The level of public anger at the Gillard Government’s current failure to ban the vessel and other supertrawlers from fishing in Australian waters also stems from apprehensions about the associated killing of dolphins, seals and other animals. There are also concerns around the propriety of the way in which fishing quota was allocated to the Abel Tasman, severe inadequacies in the scientific data surrounding the allocation, the massive subsidies paid out to the boat’s Dutch parent company by the EU, and the disastrous record of supertrawlers elsewhere in the world.

© Greenpeace

But underneath the detail of the dispute, another dynamic is playing out, in the gulf between the managerial and technocratic way that the Gillard Government has so far dealt with the Abel Tasman and the popular resonance that the issue is having with the Australian people. It is something from which the environmental movement itself might draw a broader lesson.

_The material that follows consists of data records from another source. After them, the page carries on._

Simulation summary

1. YHg (space group Pm-3m): DFT (r2SCAN) (remark: without LO-TO splitting) highest Γ-point phonon frequency 98 cm^-1
2. Heusler LiPd2Ge (space group Fm-3m, No. 225): DFT-LDA electronic density of states near the Fermi level (within about 0.2 eV) 0.458 states/eV per atom, mean Fermi speed 6.966 10⁵ m/s
3. Bi2Te2S, ultrathin sheet, +2.4% uniaxial strain along the shortest lattice vector: PW91 directionally averaged hole effective mass (harmonic mean) 0.270 m₀
4. ordered In0.25Ga0.75P (space group R3m, No. 160), [1-100] axis strained uniaxially by +1.2%: DFT (PBE) atomic volume 22 Å³ per atom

Al2PAs (space group R3m) by PBE+D3 -> computed electronic band gap 1.38 eV
B3 BeSe by GW (G₀W₀@PBE) -> computed minimum direct energy gap 5.654 eV [lab value: smallest direct gap 5.5 eV (zincblende, direct gap at zone centre)]
orthorhombic InB7N8 (space group #35) by DFT-LDA (remark: doubtful: it includes the strain energy of another functional's geometry) -> ΔH_f -0.96 eV atom⁻¹
InGa3Se2S2 (space group P3m1) by DFT-LDA -> hole effective mass m_h* harmonically averaged over directions 0.194 mₑ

DFT results

Compound, Symmetry, System, Theory, Remark, Result
Nb4V2Mo3 (10-10), No. 164, thickness t = 11.6 Å, HSE06, -, calculated energy gap 0.00 eV
Zr2NiPdBi2, No. 25, -, vdW-DF2, -, calculated energy gap 0.00 eV
SnGe2Si9, No. 8, "Bi dopant on a Sn site, 1 out of 4", HSE06, doubtful: it includes the strain energy of another functional's geometry, substitution energy E_sub 1.27 eV
MgLu2TiO6, No. 14, "neutral Li interstitial, 40-atom supercell, referenced to the pure elements", PBEsol, -, E_form 1.23 eV
WReS4, No. 8, -, r2SCAN, -, mean density of states in a window of roughly ±0.2 eV centred on EF 0.448 states/eV per atom
Hf6Zr2C3N5, No. 8, "neutral N monovacancy (site 1 of 5), 48 atoms per supercell", r2SCAN, -, mean density of states in a window of roughly ±0.4 eV centred on EF 0.245 states/eV per atom
gadolinium oxytelluride (Gd2O2Te), No. 139, -, PBEsol+SOC, -, net spin moment 2.78 μ_B/atom
Au3InSnBi, No. 146, -, PBEsol, -, mean density of states in a window of roughly ±0.4 eV centred on EF 0.417 states/eV per atom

GFN1-xTB (tight binding) run on trigonal TiGe3C4 (P3m1, trigonal) (remark: without LO-TO splitting) finished: highest zone-center phonon = 739 cm⁻¹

Calculated properties

CrWB in Pnma was studied in r2SCAN, where its elastic constant (C44) equals 245 GPa, its elastic constant (C55) equals 165 GPa and its elastic constant (C66) equals 241 GPa.
Within r2SCAN, ScVO8Se2 in P21/c is found to have an elastic constant (C11) of 69.6 GPa, an elastic constant (C12) of 18.6 GPa, an elastic constant (C13) of 16.0 GPa, an elastic constant (C22) of 77.1 GPa, an elastic constant (C23) of 23.5 GPa and an elastic constant (C33) of 74.9 GPa.
Ta2K3AsS11 in Cc was studied in r2SCAN, where its elastic constant (C46) equals -1.4 GPa.
Within r2SCAN, AuIr4La2Ge3 in P-4m2 is found to have an elastic constant (C11) of 205 GPa, an elastic constant (C12) of 129 GPa, an elastic constant (C13) of 138 GPa, an elastic constant (C33) of 222 GPa, an elastic constant (C44) of 40.6 GPa and an elastic constant (C66) of 54.6 GPa.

{"compound": "RbHg2Br4", "space_group": "P1", "method": "r²SCAN+rVV10", "calculated minimum direct band gap with spin-orbit coupling [eV]": 2.50}
{"compound": "Nb₂YGe₂", "space_group": "I4/mmm", "method": "DFT-r2SCAN", "EFG V_zz (Ge) [×10²¹ V/m²]": 5.96, "electric field gradient asymmetry η at the germanium nucleus": 0.00, "magnitude of the Ge quadrupole coupling constant [MHz]": 28.3, "highest Ge NQR frequency [MHz]": 4.71}
{"compound": "SrCo2Sb2", "space_group": "I4/mmm", "method": "DFT-r2SCAN", "bare Drude plasma energy [eV]": 3.92, "minimum unscreened ħω_p over polarizations [eV]": 3.75, "ħω of the lowest plasmon [eV]": 15.22, "total solar absorptance of an opaque surface [%]": 52, "T_lum (film thickness 10 nm) [%]": 38, "width of the energy range where the principal components of Re ε differ in sign [eV]": 0.00}
{"compound": "TiLiRb₂F₆", "space_group": "Immm", "method": "r²SCAN+U", "m_e* along a [m_0]": 12, "electron effective mass along the b axis [m_0]": 29}
{"compound": "ScAgSrTe₃", "space_group": "C2/m", "method": "r²SCAN+rVV10", "DOS effective mass m_d* of the conduction band [m_0]": 0.52, "effective density of states in the conduction band at room temperature [cm⁻³]": 9.4e+18, "splitting between the lowest and second-lowest conduction bands [eV]": 0.40, "m_h* [m_0]": 0.37, "m*_DOS,h [m_0]": 0.54, "N_v at room temperature [cm⁻³]": 1e+19}
{"compound": "GaFeMn₂O₆", "space_group": "P1", "method": "r²SCAN+U", "DOS effective mass m_d* of the conduction band [m_0]": 1.6, "effective density of states in the conduction band at room temperature [cm⁻³]": 5e+19, "energy distance to the next-lowest conduction band with the same spin orientation [eV]": 0.72, "energy of the opposite-spin conduction band minimum above the CBM [eV]": 2.38, "m_h* [m_0]": 2.2, "m*_DOS,h [m_0]": 2.7}
{"compound": "Bi₂RhMg₂", "space_group": "I4₁/amd", "method": "r²SCAN+rVV10", "CIELAB lightness": 81, "CIELAB a*": 0.00, "color parameter b*": 9, "metric chroma C*_ab": 9}
{"compound": "RbHPO₃F", "space_group": "P2₁/c", "method": "r²SCAN shifted to the HSE06 gap", "direct absorption onset at α = 1 μm⁻¹ [eV]": 7.95, "calculated absorption onset relative to the band gap [eV]": 0.80, "direct absorption onset at α = 10 μm⁻¹ [eV]": 9.25, "direct absorption coefficient at 589 nm [per μm]": 0.00, "photovoltaic efficiency limit of a 0.5 μm film from direct optical transitions [%]": 0.0}
{"compound": "TlLiGeF₆", "space_group": "P312", "method": "DFT-r2SCAN", "⟨q_Bader⟩(Li) [e]": 0.92, "⟨q_Bader⟩(Tl) [e]": 0.94, "⟨q_Bader⟩(Ge) [e]": 2.79, "⟨q_Bader⟩(F) [e]": -0.77}
{"compound": "Ca2LaZn2Si2", "space_group": "R-3m", "method": "r²SCAN+rVV10", "ε″ (interband, 3 eV)": 8.9, "ε″ (interband, 5 eV)": 7.7}
{"compound": "Sc3Ir5Si2", "space_group": "P4/mbm", "method": "DFT-r2SCAN", "reflection dip wavelength λ_dip [nm]": 490, "reflectance at the dip [%]": 42}
{"compound": "Y₄O", "space_group": "Pm3̄m", "method": "DFT-r2SCAN", "ρ_calc [g/cm³]": 4.93}
{"compound": "Tl3AcNp2Te6", "space_group": "C2/m", "method": "DFT-HSE06", "calculated direct band gap [eV]": 1.94}
{"compound": "C₁₅H₁₀Cl₄N₂O₅", "space_group": "P1̄", "method": "r²SCAN+rVV10", "distance between the nearest carbon and chlorine atoms [Å]": 1.71}
{"compound": "TiMnAs2", "space_group": "P-3m1", "method": "DFT-r2SCAN", "relative change in magnetic moment per unit volumetric strain, (dM/M)/(dV/V)": 0.72, "bulk modulus −V(∂P/∂V) [GPa]": 89.2}
{"compound": "Ti2IrPdCu2In2", "space_group": "P-4m2", "method": "DFT-r2SCAN", "shear elastic modulus [GPa]": 34.4, "Young's modulus E [GPa]": 96.3, "Poisson's coefficient ν": 0.40, "ρ_calc [g/cm³]": 9.99, "bulk modulus −V(∂P/∂V) [GPa]": 158, "universal elastic anisotropy (A_U)": 6.3}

amorphous HfO2 with 6.7 F/nm², reaction HfH* + 3 F* → Hf vacancy + HfHF3(g) at a top Hf atom (originally bonded to 5 F and 1 O), 1.19 nm² cell
functional: RPBE//r2SCAN+rVV10
remark: not checked against measurements; one patch of a glass that a learned potential made; the surface is metastable, as it has a lower form
energy change on desorption of the etch product: 1.73 eV

fluorinated α-Al2O3 (0001) surface with an F coverage of 15.3 nm⁻², reaction Al(CH3)2* + F* → Al vacancy + AlF(CH3)2(g) at a top Al atom (originally bonded to 3 O and 3 F), 1.37 nm² cell
functional: r2SCAN+rVV10
remark: not checked against measurements
energy change on desorption of the etch product: 2.34 eV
Simulation summary

[WC] ScMnNi4 [F-43m]: density of states within about 0.2 eV of the Fermi level = 0.848 states/eV per atom, spin polarisation near the Fermi level = -50.24 %, largest spin moment on one atom = 3.741 μB
[DFT-PBEsol] MgYPdAu [F-43m]: density of states within about 0.2 eV of the Fermi level = 0.563 states/eV per atom, mean Fermi velocity = 6.844 10⁵ m/s, shear modulus (Hill average) = 21.11 GPa, Young's modulus (Hill average) = 59.07 GPa, elastic constant C11 = 126.8 GPa, elastic constant C12 = 82.58 GPa
[revTPSS] SnSi2 [Imma]: density of states within about 0.2 eV of the Fermi level = 0.117 states/eV per atom
[hybrid DFT (HSE06)] Ba2AgAu4Sb3 [P-4m2]: density of states within about 0.2 eV of the Fermi level = 0.232 states/eV per atom
[DFT-PBEsol] Sc3WO [Pm-3m]: density of states within about 0.2 eV of the Fermi level = 0.539 states/eV per atom, shear modulus (Hill average) = 72.28 GPa, Young's modulus (Hill average) = 183.8 GPa, elastic constant C11 = 204.1 GPa, elastic constant C12 = 98.97 GPa, elastic constant C44 = 89.49 GPa
[HSE12s+SOC] In2AuBi3 [Cm]: density of states within about 0.2 eV of the Fermi level = 0.432 states/eV per atom
[WC] Sr2Ag3 [Immm]: density of states within about 0.2 eV of the Fermi level = 0.497 states/eV per atom
[hybrid DFT (HSE06)] MgCeSn [I4/mmm], (100) in-plane biaxial strain of +2%: density of states within about 0.2 eV of the Fermi level = 0.316 states/eV per atom, spin polarisation near the Fermi level = 18.98 %, largest spin moment on one atom = 1.054 μB, energy relative to the unstrained cell = 6.590 meV/atom, mean in-plane stress, positive in tension = 1.877 GPa; vs measured: unstrained MgCeSn (Pnma): ordered moment = 1.45 μB (for Ce, 2 K, neutron powder diffraction)
[DFT-PBEsol] HfIr2Cu [P4/mmm]: density of states within about 0.2 eV of the Fermi level = 0.800 states/eV per atom, mean Fermi velocity = 3.135 10⁵ m/s
[DFT (r2SCAN)] B19 TiAu [Pmma], (001) in-plane biaxial strain of +1.5% (remark: doubtful: the average over energy may be far from the value at the Fermi level itself, and can even change the other way): density of states within about 0.2 eV of the Fermi level = 0.753 states/eV per atom
[HISS] PdAuAgIn [I-4m2]: density of states within about 0.2 eV of the Fermi level = 0.282 states/eV per atom, mean Fermi velocity = 13.04 10⁵ m/s, shear modulus (Hill average) = 25.52 GPa, Young's modulus (Hill average) = 71.67 GPa, elastic constant C11 = 148.8 GPa, elastic constant C12 = 99.12 GPa
[optB86b-vdW] Ti2Se [P63/mmc]: density of states within about 0.2 eV of the Fermi level = 0.685 states/eV per atom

| formula | symmetry | case | functional | remark | result |
|---|---|---|---|---|---|
| Y2Pt2Sn | P4/mbm | - | MACE-MPA-0 (machine-learned potential) | - | volume 22.4 Å³ per atom |
| KNaTl2O2 (010) surface | Cm, no. 8 | thickness t = 5.3 Å | r2SCAN meta-GGA | - | surface energy 0.42 J/m² |
| La6Ir2PtNi | R3 | - | r2SCAN meta-GGA | - | lattice constant a 7.208 Å; lattice constant c 19.89 Å |
| NaGaGeO4 | I-4, no. 82 | neutral vacant germanium site, calculated in a cell of 35 atoms | HSE06 hybrid DFT | - | mean outward shift of the defect site's first shell of neighbours 0.201 Å; largest shift of a host atom 0.444 Å |
| ZrTa2MoS8 | Pmm2 | neutral Mo-on-Ta antisite (site 2 of 2), 24-atom cell | r2SCAN+rVV10 | doubtful | density of states within about 0.4 eV of the Fermi level 0.267 states/eV per atom; net spin moment of the cell 2.017 μB |
| RbSnInCl6 | P312, no. 149 | - | PET-OMAD-S (machine-learned potential) | - | shear modulus (Hill average) 3.61 GPa; Young's modulus (Hill average) 9.93 GPa; elastic constant C11 24.95 GPa; elastic constant C12 19.35 GPa; elastic constant C13 9.90 GPa; elastic constant C33 11.41 GPa |
| K2GeSe3 | P-1 | - | r2SCAN meta-GGA | - | lattice constant a 6.899 Å; lattice constant b 7.474 Å; lattice constant c 8.599 Å |
| SrAuP | P-6m2 | (11-20) surface, 8.6 Å film | HSE06 hybrid DFT | - | ionization potential 3.73 eV |
| Po2Bi2S | R-3m, no. 166 | 2D sheet, 1L | rev-vdW-DF2 | - | ionization potential 5.11 eV |
| CoAl2TeO8 (010) surface | Cmmm, no. 65 | thickness t = 9.5 Å | GGA-PBEsol | - | density of states within about 0.2 eV of the Fermi level 0.279 states/eV per atom; spin polarisation near the Fermi level -98.69 %; largest spin moment on one atom 0.799 μB |
| ZrGe2O6 (10-11) surface | P-31m, no. 162 | thickness t = 12.4 Å | DFT-LDA | - | calculated band gap 3.17 eV |
| Sc3PdAl3Si2 (10-10) surface | P-62m, no. 189 | thickness t = 5.7 Å | r2SCAN+D3(BJ) | - | density of states within about 0.2 eV of the Fermi level 0.359 states/eV per atom |
| BaGaGeSb3 | P21/m, no. 11 | - | GGA-PBEsol | doubtful: it relaxed to a cell whose proportions differ from the given one's by over 8% | formation energy -0.29 eV per atom |
| LaN2 (110) surface | Fm-3m, no. 225 | thickness t = 4.1 Å | r2SCAN meta-GGA | - | mean distance to the nearest neighbour 1.635 Å; distance between the film's outermost nuclei 1.846 Å; shortest distance between two atoms 1.285 Å |
| NbNi5 | F-43m, no. 216 | gold on the nickel site (16-fold site), dopant: Au, 20% | r2SCAN meta-GGA | - | lattice constant a 6.682 Å; mean distance from the doped site to its 16 nearest neighbours 2.801 Å; change in volume per atom 7.188 % |
| BaIrGaO6 | P312, no. 149 | neutral interstitial hydrogen atom, calculated in a cell of 27 atoms | r2SCAN meta-GGA | - | density of states within about 0.4 eV of the Fermi level 0.497 states/eV per atom |
| Cs2AgAuCl6 | I4/mmm | (100) surface, 14.4 Å film | DFT-LDA | - | electron affinity 5.22 eV |
| BaHfS3 | Cmcm | - | GGA-PBEsol | without LO-TO splitting | highest zone-center phonon frequency 326 cm⁻¹ |
| BaAsF | Cmcm | (001) surface, 10.8 Å film | optPBE-vdW | - | density of states within about 0.2 eV of the Fermi level 0.174 states/eV per atom |
| Fe3CoNi6 (010) surface | P21/m, no. 11 | thickness t = 4.0 Å | MEAM (force field) | - | surface energy 1.87 J/m² |
| Ti4SiBi2 | I4/mcm, no. 140 | - | r2SCAN+SOC | - | density of states within about 0.4 eV of the Fermi level 0.963 states/eV per atom |
| LaY4Al2 | R-3m | - | SevenNet-l3i5 (machine-learned potential) | - | volume 28.2 Å³ per atom |
| In2Al3P5 | C2, no. 5 | cadmium on the indium site, sublattice concentration 1/6 | MS0 | doubtful: it includes the strain energy of another functional's geometry | substitution energy 1.53 eV |
| Sr5N2SeS | Cm | - | r2SCAN meta-GGA | - | formation energy -1.40 eV per atom |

Computed values

Compound; Symmetry; Theory; Remark; Volume [Å3/atom]; lab value
Nb2O5 (niobium pentoxide); Pmmn; DFT-PBEsol; -; 14; Nb2O5 (C2/c): volume 11.91 Å³/atom (diffraction)
hexagonal tungsten disilicide; P6_422; DFT-PBE; -; 14; WSi2 (I4/mmm): volume 13.48 Å³/atom (diffraction)
WTiO4; P2/c; DFT-PBE; -; 11; -
WTeSe; Pm; r2SCAN+rVV10; -; 23; -
Ga2Al2As3Sb; Pmm2; PET-OMAD-S (machine-learned potential); -; 24; -
SnPbSi2Ge4; I-4; DFT-PBEsol; -; 25; -
Sc3InSi4O14; C2; DFT-PBEsol; -; 12; -
Sr2CuO3 (distrontium cuprate); Immm; DFT-PBE; -; 15; volume 14.54 Å³/atom (diffraction)
CdAs; Pbca; DFT-PBE; -; 25; -
Co2Cr3FeO8; R-3m; rigid-ion Morse (force field); not the ground state; 10; -
SnGeSi6C8; Cm; PET-MAD-S 1.6 (machine-learned potential); -; 11; -
PdTe2 (palladium ditelluride); Pa-3; MACE-MPA-0 (machine-learned potential); -; 25; PdTe2 (P-3m1): volume 23.90 Å³/atom (113 K, diffraction)
MnFeAl2F10; C2/m; DFT-PBEsol; -; 12; -
ZnSnCTe; R3m; MACE-MPA-0 (machine-learned potential); -; 22; -
Ni2Cu3Al5; Cm; PET-OMat-S (machine-learned potential); -; 13; -
InTe; C2/m; SevenNet-0 (machine-learned potential); doubtful: it relaxed to a cell whose proportions differ from the given one's by over 8%; 31; InTe (Fm-3m): volume 29.22 Å³/atom (diffraction)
With transition-state theory on RPBE with PBEsol's prefactor, we obtain for a single Co adatom on the Cu_0.75Mn_0.25 top layer of Cu(100) (remark: not checked against measurements; the added element's arrangement is assumed; the prefactor is assumed, and may be tenfold off) an exchange rate per path with a surface atom at 25 °C of 2.6 s⁻¹, an exchange rate per path with a surface atom at 100 °C of 740 s⁻¹, an exchange rate per path with a surface atom at 250 °C of 470000 s⁻¹ and an exchange rate per path with a surface atom at 400 °C of 1.7e+07 s⁻¹.
With transition-state theory on RPBE with PBEsol's prefactor, we obtain for a single Mo adatom on Mo(100) (remark: the same calculation in r2SCAN+rVV10 missed its lab check on barriers; probably depends on the cell's size; the prefactor is assumed, and may be tenfold off) an exchange rate per path with a surface atom at 25 °C of 1.3e-14 s⁻¹, an exchange rate per path with a surface atom at 100 °C of 2.6e-09 s⁻¹, an exchange rate per path with a surface atom at 250 °C of 0.0029 s⁻¹ and an exchange rate per path with a surface atom at 400 °C of 6.5 s⁻¹.
With transition-state theory on PBEsol with r2SCAN+rVV10's prefactor, we obtain for a single Ru adatom on the W_0.75Si_0.25 top layer of W(110) (remark: not checked against measurements; the added element's arrangement is assumed; the prefactor is assumed, and may be tenfold off) an exchange rate per path with a surface atom at 25 °C of 2300 s⁻¹, an exchange rate per path with a surface atom at 100 °C of 160000 s⁻¹, an exchange rate per path with a surface atom at 250 °C of 1.9e+07 s⁻¹ and an exchange rate per path with a surface atom at 400 °C of 2.8e+08 s⁻¹.
With transition-state theory on RPBE with r2SCAN+rVV10's prefactor, we obtain for a platinum adatom on rhodium (100) (remark: the same calculation in r2SCAN+rVV10 missed its lab check on barriers; the prefactor is assumed, and may be tenfold off) an exchange rate per path with a surface atom at 25 °C of 2.5e-06 s⁻¹, an exchange rate per path with a surface atom at 100 °C of 0.010 s⁻¹, an exchange rate per path with a surface atom at 250 °C of 130 s⁻¹ and an exchange rate per path with a surface atom at 400 °C of 24000 s⁻¹.
With transition-state theory on PBEsol with r2SCAN+rVV10's prefactor, we obtain for a single Co adatom on one layer of pseudomorphic Cu on Ru(0001) (remark: not checked against measurements; the added element's arrangement is assumed; the prefactor is assumed, and may be tenfold off; only a scale, as the barrier is under 3 kT) an exchange rate per path with a surface atom at 100 °C of 1.7e+11 s⁻¹, an exchange rate per path with a surface atom at 250 °C of 3.7e+11 s⁻¹ and an exchange rate per path with a surface atom at 400 °C of 5.7e+11 s⁻¹.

| compound | symmetry | functional | density of states within about 0.2 eV of the Fermi energy [states/eV per atom] | avg. Fermi velocity v_F [10⁵ m/s] |
|---|---|---|---|---|
| Y2SbTe | R-3m | hybrid DFT (HSE06) | 0.345 | 7.547 |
compound & symmetry & method & formation energy [eV/atom] \\
\hline
ScHfIr4Si2 & Amm2 & r2SCAN & -1.0 \\
triclinic Cu(C2SO4F3)2·4H2O & P-1 & r²SCAN+rVV10 & -1.2 \\
monoclinic Br6In2MnSn & P21/c & r²SCAN+U+rVV10 & -0.9 \\
Zr4CoSi & P4/mcc & r2SCAN & -0.4 \\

Task: estimate the r²SCAN result for TaNb2N3 [P21/m, #11] (+2% uniaxial strain along [001]).
Answer: unit-cell parameter a 5.383 angstrom, cell length b 3.069 angstrom, c-axis length 7.810 angstrom, density ρ 10.53 g/cm³, mean nearest-neighbor separation 2.189 angstrom and minimum first-shell coordination distance d_min of N 2.166 angstrom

Q: What does MACE-MPA-0 (machine-learned potential) give for GeSnSTe [P4/mmm]?
A: The volume is 26.5 Å³/atom.

Q: What does WC give for Heusler SnRh$_2$Zr?
A: The volume is 16.9 Å³/atom.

Computed values

TlMgMnBr5 (C2/c) | r2SCAN+U+rVV10 | net spin moment: 0.00 Bohr magnetons per atom
CsH2I (Pmmn) | r2SCAN+rVV10 shifted to the HSE06 gap | n∞: 1.70 | electronic part of the relative permittivity (εel): 2.88 | index of refraction at 589 nm: 1.73 | birefringence in the long-wavelength limit: 0.048 | birefringence at a wavelength of 589 nm: 0.053 | Abbe no.: 29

Computed values

Calculations on monoclinic SnGe₅ in #11 (+0.5% equibiaxial strain in (001)) with DFT (r2SCAN) yield a maximum distance from Sn to its first-shell neighbors of 2.635 Å and a (001) out-of-plane strain of -0.254 %.
Calculations on tetragonal Zr₃Te₂ in #139 (+3% equibiaxial strain in (001), other strain components zero) with rev-vdW-DF2 yield a DOS within ~0.2 eV of EF of 0.617 states/eV per atom, a strain energy of 26.77 meV/atom and an average of the two in-plane principal stresses (tension taken as positive) of 5.511 GPa.
With GW (G0W0@r2SCAN), we obtain for triclinic C₁₆H₁₁BrO in #1 a theoretical energy band gap of 4.14 eV.
With mBJ, we obtain for tetragonal InGa₄PSb₄ in #82 (in the unit cell of InAl₄PSb₄) a theoretical smallest direct gap of 0.858 eV.
With DFT (r2SCAN), we obtain for VFe in P4/mmm (remark: doubtful) a volume of 12.7 Å³/atom. When VFe (Pm-3m) is measured, the volume is 12.32 Å³/atom (diffraction).
With GAM, we obtain for Zr6FeZn5 in Immm a total magnetic moment per atom of 0.05 μB/atom.
With hybrid DFT (HSE06), we obtain for monoclinic Cd₄MgS₃Te₂ in #8 a theoretical smallest direct gap of 1.678 eV.
With DFT-PBEsol, we obtain for orthorhombic Rh₅Cu₂ in #71 ([001] axis strained uniaxially by -1.2%) a strain energy of 1.867 meV/atom and a uniaxial stress (tension positive) of -3.766 GPa.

Computed values

Ta [#229], interstitial Ni diffusion; RPBE on r2SCAN geometries (remark: not checked against measurements); solution energy at the highest saddle point, relative to bulk Ni: 2.49 eV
Calculated properties

* Sc4RuZn in P4/mmm: OFR2 calculated electronic band gap 0.0 eV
PBEsol run on (10-14)-oriented LaPdSe surface (P6_3/mmc) finished: work function = 2.99 eV
r²SCAN run on (11-21)-oriented LaNi2Zn3 surface (P6/mmm), ISPIN = 1 finished: work function = 3.46 eV
r²SCAN run on MnAg3Au2 (C2/m), (101) surface finished: work function = 4.38 eV
r2SCAN+rVV10 run on (112)-oriented Zr3Ru4Bi surface (P4/mmm) finished: work function = 4.14 eV
r²SCAN run on (011)-oriented RhPdP surface (Pnma) finished: work function = 4.67 eV
r²SCAN run on (111)-oriented Ni3PtN surface (Pm-3m) finished: work function = 5.31 eV
vdW-DF-cx run on (01-15)-oriented As3Se2 surface (R-3m) finished: work function = 4.89 eV
r²SCAN run on (130)-oriented Zr2Ni6Rh surface (C2/m) finished: work function = 4.27 eV
r²SCAN run on (001)-oriented Sc3SiSb surface (I4/mmm) finished: work function = 4.40 eV
r²SCAN run on Mo5PtGe2 (I4/mcm), (211) surface finished: work function = 4.52 eV
r2SCAN+rVV10 run on Pd3Pb3Bi4 (R-3), (10-11) surface finished: work function = 4.19 eV
r²SCAN run on (10-14)-oriented ZrTaC2 surface (R-3m) finished: work function = 3.44 eV
r2SCAN+rVV10 run on (100)-oriented BaInGeF surface (P4/nmm) finished: work function = 3.24 eV
r²SCAN run on NaBa5GeBiO2 (Pnnm), (141) surface finished: work function = 1.71 eV
r²SCAN run on RbZr2N3 (P-3m1), (0001) surface finished: work function = 1.59 eV
r²SCAN run on (170)-oriented WAlB MAB phase surface finished: work function = 4.43 eV
r²SCAN run on (110)-oriented Y3Cu2Al9 surface (Immm) finished: work function = 4.32 eV
r²SCAN run on VMo2B4 (Immm), (121) surface finished: work function = 4.71 eV
r²SCAN run on Hf5TaC6 (C2/m), (10-1) surface finished: work function = 3.72 eV
r²SCAN run on (010)-oriented IrPd4Sb5 surface (C2/c) finished: work function = 4.60 eV
r²SCAN run on (11-21)-oriented LaPd5 surface (P6/mmm) finished: work function = 4.30 eV
r²SCAN run on (110)-oriented PdAl2 surface (I4/mmm) finished: work function = 4.36 eV
PBEsol run on (0001)-oriented Zr4PbB2N2 surface (P-6m2) finished: work function = 4.54 eV
r²SCAN run on (116)-oriented Mg3In4Ga surface (I4/mmm) finished: work function = 3.92 eV
r²SCAN run on (30-31)-oriented LiLaNi surface (P-62m), ISPIN = 1 finished: work function = 2.72 eV
r²SCAN run on (111)-oriented CuAu surface (Pmma) finished: work function = 4.87 eV
r²SCAN run on TaW3 (Fm-3m), (331) surface finished: work function = 4.41 eV
r²SCAN run on (10-14)-oriented Pt3AgSn6 surface (P-3m1) finished: work function = 4.31 eV
r²SCAN run on (100)-oriented MnFeSi2 surface (P2_1) finished: work function = 4.51 eV
r2SCAN+rVV10 run on Co2Al3Te8 (P-3m1), (0001) surface, no spin finished: work function = 5.37 eV
PBEsol run on (201)-oriented NaTi2Ta2N5 surface (C2/m) finished: work function = 2.33 eV
r²SCAN run on (001)-oriented MoC surface (Immm) finished: work function = 5.35 eV; vs experimental value: MoC (phase not stated): work function = 3.8 eV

My friend and colleague, the English environmentalist Ruth Davis argued in the July edition of the journal Soundings that all too often in the last two decades, environmentalists have ‘seemed remote, disapproving, even high handed’:

[W]e fell prey to abstraction and bureaucratisation in the 1990s and 2000s; parts of the ‘sector’ were trapped in a managerial approach to nature, which in retrospect can be seen to have eroded our ability to defend the common good …

I share that analysis. With the best of intentions, perhaps we’ve talked too much about targets and quotas, when our campaigns should have been anchored in the more tangible, in the places we love and the kind of lives we want to lead. Davis argues that we must ‘find the golden thread of shared values’ that connects the great global environmental problems with individual yearnings for sense of place and richness of work and community which are essential to having a fulfilled life.

In a recent piece in BRW, the Australian social researcher Rebecca Huntley wrote that:

When Australians talk about what makes a home, a neighbourhood, a community worth living in, they are pretty clear about the essential elements. Good childcare centres and schools. Parks and safe outdoor areas for children and for exercise…

Her findings are essential to the future of the environmental movement in Australia. As Ruth Davis contends:

Environmentalists need to imagine themselves into the mind of a young mother with a three-year-old, unable to leave her house to let her child play on a swing, or sit in the grass, in order to see how strong is the sense of common purpose that binds our work in the Arctic or the Amazon to our work in our own streets.

In our national context the road to saving the climate, the oceans and the forests ultimately lies not through the calculations of elites, but the stories and experiences of the Australian community.

Unlike the rootless and feckless Margiris, Australian anglers, local lower impact commercial fishers, and environmentalists are likely to share common bonds to places and communities which we all cherish. We may disagree from time to time about how to best protect and share our home, but we are truly a community of fate, bound together beside our local seasides.

Governments, of course, must deal at a level of generality and abstraction. But policy and administrative decisions are always made within a context of social understanding. And in relation to the Margiris – through the inadequate conditions set by Environment Minister Tony Bourke and the current inaction of Fisheries Minister Joe Ludwig – the Gillard Government is getting the whole thing fantastically wrong.

My common cause with my old mate Sean is anchored in the local and the concrete. We both want to defend the ocean that we love, against the impersonal and destructive force of the Margiris, a monster that plunders the seas for profits, regardless of the consequences. And my sense is that a lot of other Australians are with us.

When I’m next in WA, I hope there’s time to give Sean a yell. I wouldn’t mind seeing if he is up for catching up on the lost years over a bit of fishing. It would be good to sit down and remember a few shared stories.